Various, 1964 (amended 2000)

We, the undersigned, are graphic designers, art directors and visual communicators who have been raised in a world in which the techniques and apparatus of advertising have persistently been presented to us as the most lucrative, effective and desirable use of our talents. Many design teachers and mentors promote this belief; the market rewards it; a tide of books and publications reinforces it.

Encouraged in this direction, designers then apply their skill and imagination to sell dog biscuits, designer coffee, diamonds, detergents, hair gel, cigarettes, credit cards, sneakers, butt toners, light beer and heavy-duty recreational vehicles. Commercial work has always paid the bills, but many graphic designers have now let it become, in large measure, what graphic designers do. This, in turn, is how the world perceives design. The profession‘s time and energy is used up manufacturing demand for things that are inessential at best.

Many of us have grown increasingly uncomfortable with this view of design. Designers who devote their efforts primarily to advertising, marketing and brand development are supporting, and implicitly endorsing, a mental environment so saturated with commercial messages that it is changing the very way citizen-consumers speak, think, feel, respond and interact. To some extent we are all helping draft a reductive and immeasurably harmful code of public discourse.

There are pursuits more worthy of our problem- solving skills. Unprecedented environmental, social and cultural crises demand our attention.

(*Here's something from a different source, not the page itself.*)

1.52, "HSE06+rVV10": 1.19, "rev-vdW-DF2": 1.3, "RPBE": 0.65}, {"member": "Ag", "r²SCAN+rVV10": 0.28, "HSE06+rVV10": 0.18, "rev-vdW-DF2": 0.16, "RPBE": -0.24}, {"member": "Cd", "r²SCAN+rVV10": 0.18, "HSE06+rVV10": 0.18, "rev-vdW-DF2": 0.14, "RPBE": -0.12}, {"member": "In", "note": "The finer k-mesh moved r²SCAN+rVV10's binding energy from 0.74 to 0.94 eV, so it probably depends on the cell's size too.", "r²SCAN+rVV10": 0.94, "HSE06+rVV10": 0.94, "rev-vdW-DF2": 0.94, "RPBE": 0.37}, {"member": "Sn", "r²SCAN+rVV10": 0.46, "HSE06+rVV10": 0.46, "rev-vdW-DF2": 0.47, "RPBE": -0.03}, {"member": "Sb", "r²SCAN+rVV10": 0.17, "HSE06+rVV10": 0.19, "rev-vdW-DF2": 0.18, "RPBE": -0.09}, {"member": "Cs", "r²SCAN+rVV10": 1.75, "HSE06+rVV10": 1.65, "rev-vdW-DF2": 1.53, "RPBE": 1.1}, {"member": "Hf", "r²SCAN+rVV10": 1.64, "HSE06+rVV10": 1.62, "rev-vdW-DF2": 1.62, "RPBE": 0.89}, {"member": "W", "r²SCAN+rVV10": 0.59, "HSE06+rVV10": 0.55, "rev-vdW-DF2": 0.68, "RPBE": 0.05}, {"member": "Re", "note": "In both cases of Re that VASP repeated in r²SCAN+rVV10, it gave a weaker binding, by 0.13 and 0.17 eV (29 and 13%), though the barriers agreed. That points to the free atom's energy, and which code is nearer the truth isn't known.", "r²SCAN+rVV10": 0.16, "HSE06+rVV10": 0.01, "rev-vdW-DF2": 0.05, "RPBE": -0.55}, {"member": "Ir", "r²SCAN+rVV10": 1.19, "HSE06+rVV10": 1.17, "rev-vdW-DF2": 1.51, "RPBE": 0.65}, {"member": "Pt", "r²SCAN+rVV10": 1.75, "HSE06+rVV10": 1.6, "rev-vdW-DF2": 1.86, "RPBE": 1.09}, {"member": "Au", "r²SCAN+rVV10": 0.5, "HSE06+rVV10": 0.31, "rev-vdW-DF2": 0.37, "RPBE": -0.21}, {"member": "Pb", "r²SCAN+rVV10": 0.47, "HSE06+rVV10": 0.46, "rev-vdW-DF2": 0.47, "RPBE": -0.03}, {"member": "Bi", "r²SCAN+rVV10": 0.18, "HSE06+rVV10": 0.2, "rev-vdW-DF2": 0.18, "RPBE": -0.11}], "agreement": {"margin": 0.1, "all methods": {"on_each_member's_sign": {"agree": 23, "disagree": 7, "too_close_to_tell": 9}, "on_each_pair's_order": {"agree": 521, "disagree": 68, "too_close_to_tell": 152}}, "HSE06+rVV10 against r²SCAN+rVV10": {"on_each_member's_sign": {"agree": 37, "disagree": 0, "too_close_to_tell": 2}, "on_each_pair's_order": {"agree": 580, "disagree": 28, "too_close_to_tell": 133}, "mean_difference": -0.139, "mean_absolute_difference_as_percent_of_the_mean_size": 16.5, "mean_absolute_difference_in_changes_between_members_as_percent_of_their_mean_size": 30.3}, "rev-vdW-DF2 against r²SCAN+rVV10": {"on_each_member's_sign": {"agree": 38, "disagree": 0, "too_close_to_tell": 1}, "on_each_pair's_order": {"agree": 607, "disagree": 25, "too_close_to_tell": 109}, "mean_difference": 0.00256, "mean_absolute_difference_as_percent_of_the_mean_size": 14.8, "mean_absolute_difference_in_changes_between_members_as_percent_of_their_mean_size": 32.6}, "RPBE against r²SCAN+rVV10": {"on_each_member's_sign": {"agree": 23, "disagree": 7, "too_close_to_tell": 9}, "on_each_pair's_order": {"agree": 572, "disagree": 24, "too_close_to_tell": 145}, "mean_difference": -0.545, "mean_absolute_difference_as_percent_of_the_mean_size": 58.1, "mean_absolute_difference_in_changes_between_members_as_percent_of_their_mean_size": 31.1}}}]}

Many cultural interventions, social market- ing campaigns, books, magazines, exhibitions, educational tools, television programs, films,
charitable causes and other information design projects urgently require our expertise and help.

We propose a reversal of priorities in favour of more useful, lasting and democratic forms of
communication – a mindshift away from product marketing and toward the exploration and
production of a new kind of meaning. The scope of debate is shrinking; it must expand. Consumerism is running uncontested; it must be challenged by other perspectives expressed, in part, through the visual languages and resources of design.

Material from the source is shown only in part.